▶ What the exercise asks
According to the forum post on VMKit as a Java frontend, which versions of LLVM and OpenJDK were used when configuring VMKit for x86_64?

VMKit as Java frontend: fix for "Should have found a JavaMethod"

Hello,

I want to use VMKit as a Java "middle-frontend" for LLVM (Java source -> native executable) AOT compilation. (More broadly: I want *any* Java frontend for LLVM; VMKit seems like the best option). As a first olive branch to see if there's any interest in the topic of VMKit for Java AOT, here's my first "fix" for the "Should have found a JavaMethod" problem reported on this list earlier (08 Mar 2014), for which I didn't see any previous resolution -- comments or redirection kindly requested.

BACKGROUND:
VMKit doesn't work (for me) for this application out of the box, and I'd like to fix it. I have made some progress and have some remaining problems with it; I'm most fundamentally interested in the following:
* am I doing something very wrong?
* is anyone else interested in VMKit for Java AOT (Java source -> native executable)?
* is anyone willing to help me fix it? :slight_smile:

I've made some tweaks to VMKit sources and build files, and I can now build a native object from Java source using `javac` and VMKit. I'm now having trouble with (dreaded) linking and/or runtime errors, and I'm not sure how to make more progress.

Here's detail on the first fix for "Should have found a JavaMethod" as a first pay-it-forward.

SCENARIO:
I `configure`d VMKit for x86_64 using LLVM3.3 and OpenJDK1.6.0, from the current VMKit repository. I'm using the example at vmkit/tools/trainer/HelloWorld.java and doing the following to produce native assembly:
  javac HelloWorld.java
  /path/to/vmkit/Debug+Asserts/bin/vmjc -print-aot-stats HelloWorld.class
  /path/to/llvm33/bin/llc -load=/path/to/vmkit/Debug+Asserts/lib/static-gc-printer.so HelloWorld.class.bc

The above `llc` command fails (for me) with code directly from the repository. ("Should have found a JavaMethod"; Dave Brazdil reported the same problem on 08 Mar 2014; see http://lists.cs.uiuc.edu/pipermail/llvmdev/2014-March/070995.html for more). Please tell me if I've got something botched already.

"FIX":
I figured out what's happening and a workaround (though I don't know exactly *why* as such).

The essence of the problem is that the VmkitGCPrinter.cpp::FindMetadata() is trying to locate a symbol (one that matches "JnJVM_HelloWorld_main___3Ljava_lang_String_2") and fails, because that function is doing some tokenizing/parsing/mangling of symbol names that, for some reason, isn't compatible with the name-mangling of the corresponding code generator in `vmjc` (or something like that). Essentially, FindMetadata() is expecting two double-underscores in the symbol; it wants to find "main___3Ljava_lang_String_2" (which exists) but it's looking for "main_" (which is incorrect).

▶ Provided information
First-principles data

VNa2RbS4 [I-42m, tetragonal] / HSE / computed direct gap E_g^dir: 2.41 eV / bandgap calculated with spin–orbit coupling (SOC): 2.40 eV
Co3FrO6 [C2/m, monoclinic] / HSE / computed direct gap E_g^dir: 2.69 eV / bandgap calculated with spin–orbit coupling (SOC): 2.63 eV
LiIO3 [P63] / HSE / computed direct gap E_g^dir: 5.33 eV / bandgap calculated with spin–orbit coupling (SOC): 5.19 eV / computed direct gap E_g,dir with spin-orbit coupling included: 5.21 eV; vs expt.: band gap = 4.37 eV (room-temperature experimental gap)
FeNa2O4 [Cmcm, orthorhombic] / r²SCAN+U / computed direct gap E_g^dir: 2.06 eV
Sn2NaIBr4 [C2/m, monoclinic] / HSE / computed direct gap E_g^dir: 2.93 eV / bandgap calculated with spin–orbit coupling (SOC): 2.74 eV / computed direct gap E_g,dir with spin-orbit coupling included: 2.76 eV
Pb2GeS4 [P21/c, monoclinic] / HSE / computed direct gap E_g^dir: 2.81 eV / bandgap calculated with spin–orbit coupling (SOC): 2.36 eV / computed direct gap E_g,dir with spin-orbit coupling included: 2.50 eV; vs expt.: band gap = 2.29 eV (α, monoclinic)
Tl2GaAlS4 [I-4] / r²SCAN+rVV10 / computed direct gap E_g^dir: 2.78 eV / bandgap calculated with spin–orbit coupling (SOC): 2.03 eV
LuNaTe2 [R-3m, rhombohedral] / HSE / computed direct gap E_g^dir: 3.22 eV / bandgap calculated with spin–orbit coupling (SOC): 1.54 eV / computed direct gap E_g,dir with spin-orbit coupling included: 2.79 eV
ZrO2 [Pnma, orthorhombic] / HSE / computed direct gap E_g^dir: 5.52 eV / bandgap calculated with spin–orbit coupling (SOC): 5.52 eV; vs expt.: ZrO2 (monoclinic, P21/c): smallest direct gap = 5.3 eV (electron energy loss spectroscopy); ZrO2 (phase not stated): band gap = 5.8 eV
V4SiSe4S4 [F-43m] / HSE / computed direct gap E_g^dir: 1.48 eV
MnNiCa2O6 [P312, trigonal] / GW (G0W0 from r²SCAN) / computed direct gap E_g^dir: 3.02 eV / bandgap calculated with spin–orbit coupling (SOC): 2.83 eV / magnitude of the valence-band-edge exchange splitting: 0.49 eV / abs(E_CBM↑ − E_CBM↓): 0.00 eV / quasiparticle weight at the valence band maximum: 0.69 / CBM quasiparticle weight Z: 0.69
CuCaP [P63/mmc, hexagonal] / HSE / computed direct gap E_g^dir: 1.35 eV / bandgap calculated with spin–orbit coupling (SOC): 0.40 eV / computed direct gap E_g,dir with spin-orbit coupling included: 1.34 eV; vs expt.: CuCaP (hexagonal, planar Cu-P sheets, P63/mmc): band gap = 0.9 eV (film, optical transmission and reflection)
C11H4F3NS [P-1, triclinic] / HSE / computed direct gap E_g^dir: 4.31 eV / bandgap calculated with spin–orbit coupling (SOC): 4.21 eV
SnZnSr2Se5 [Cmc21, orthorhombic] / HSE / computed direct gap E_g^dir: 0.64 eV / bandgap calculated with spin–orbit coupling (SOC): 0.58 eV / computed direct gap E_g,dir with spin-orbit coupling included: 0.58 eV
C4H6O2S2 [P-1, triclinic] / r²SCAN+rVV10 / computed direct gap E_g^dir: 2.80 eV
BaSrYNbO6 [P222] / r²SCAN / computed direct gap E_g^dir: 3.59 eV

▶ Task response
LLVM3.3 and OpenJDK1.6.0